Abstract:
This thesis talks about a semi-supervised learning applied on tracking multiple people in a video surveillance scenarios as graph transduction based on the notion of game theoretic approach.
Graph transduction is a semi supervised learning technique that tries to do classification over a graph of labeled and unlabeled data points (i.e. the labeled nodes with zero entropy, and the unlabeled ones with maximum entropy); here the data points are the detected persons in each frame.
As we know, Videos are composed of frames and in each frame there are peoples. And using people detectors (this topic is another issue and it is out of the scope of this thesis), we can detect people. Then each picture of detected patches will be treated as a graph nodes
And there will be a similarity comparison between the nodes. In the beginning targets to be tracked will be labeled, and then the provided labels propagate to the unlabeled ones consistently which means the target will be tracked in each frame of the video.
The frame work is based on game theoretic notion.
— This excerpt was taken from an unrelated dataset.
Calculated properties

* perovskite bismuth indate [Pna2_1], gap: HSE06, wavelength: 589, thickness: 500: HSE06 (with r2SCAN's spin-orbit coupling added) calculated band gap in the presence of spin-orbit coupling 3.77 eV, calculated band gap indirectness with SOC (E_dir − E_g) 0.09 eV
* anti-Ruddlesden-Popper Bi2Ba4O, gap: HSE06, wavelength: 589, thickness: 500: HSE06 (with r2SCAN's spin-orbit coupling added) calculated band gap in the presence of spin-orbit coupling 0.54 eV, calculated band gap indirectness with SOC (E_dir − E_g) 0.00 eV
* MgZn7Se8 [F-43m]: HSE calculated band gap in the presence of spin-orbit coupling 2.28 eV, crystallographic density D_x 4.91 g/cm^3, energy relative to competing phases 8 meV atom⁻¹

The transduction or information propagation is formulated in terms of a non-cooperative multi player game, where equilibrium is in a sense of consistent labeling of the data or assigning targets to each patches of the frames, which the video is composed of. And multiple targets can be tracked simultaneously.
It can be seen as a learning approach that considers the tracking problem as a semi supervised learning problem, where given few target samples, we look forward for searching target occurrences in the video stream. The people’s appearances are modeled by using covariance matrices on color and gradient information which lie on Riemannian manifolds. Experiments tested on some video datasets show promising good results.